But people are still the heart of every company's security operation.

"A lock on an outdoor shed is going to keep an honest person honest," Schmidt said. "But if you have a person who is looking to do something bad or take some advantage of their privileges, they're going to figure out a way to beat your controls and minimize the likelihood that you're going to find out about it."

Most companies allow employees to send personal e-mail or make phone calls on company time so long as they get their work done.

But about half of employers have disciplined workers for e-mail abuse, according to a 2005 survey from the American Management Assn.

California's privacy laws, among the strictest in the nation, require employers to disclose that they are monitoring workers, said Richard Simmons, a Los Angeles employment lawyer who represents companies.

Many employees say they assume the company can read their correspondence or follow their trail on the Internet.

"I might e-mail a friend saying, 'Hey, let's meet up for lunch,' not, 'Hey, I'm planning on quitting tomorrow,' " Raina Yoo, a 24-year-old accountant, said during a lunch break in downtown Los Angeles.

Receptionist Susan Lane, 31, says she's careful about Web surfing. "I wouldn't shop at Victoria's Secret online at work," she said with smile.

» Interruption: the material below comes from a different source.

Pd 9.623 13.99 13.288
Si 1.718 0.963 14.143
Pd 2.777 5.648 14.08
Pd 9.809 5.581 14.119
Pd 6.308 11.166 14.129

Sometimes IT staffers can't help but see personal information.

Rocket Science Consulting of San Francisco installs and maintains computer systems for small businesses. New corporate clients often warn owner Matt McGraw to not read company e-mails, McGraw said.

"Our response is, if you're the administrator of their e-mail, by definition you have access to everything," he said

A former Wal-Mart IT security employee, Perry Carpenter, wrote on his blog that this week's incident was probably a case of "human nature run amok."

He said monitoring communications was as close to malicious computer hacking as a legitimate technician gets.

"There's a natural instinct as you're doing that to poke and prod," Carpenter said in an interview. "You've got to make sure there's the right kind of oversight in place."

Companies generally instruct their IT administrators to turn over troublesome communications to company lawyers or human resources managers. A complaint about a worker lodged by a customer or another employee can also trigger a review of e-mails or phone records.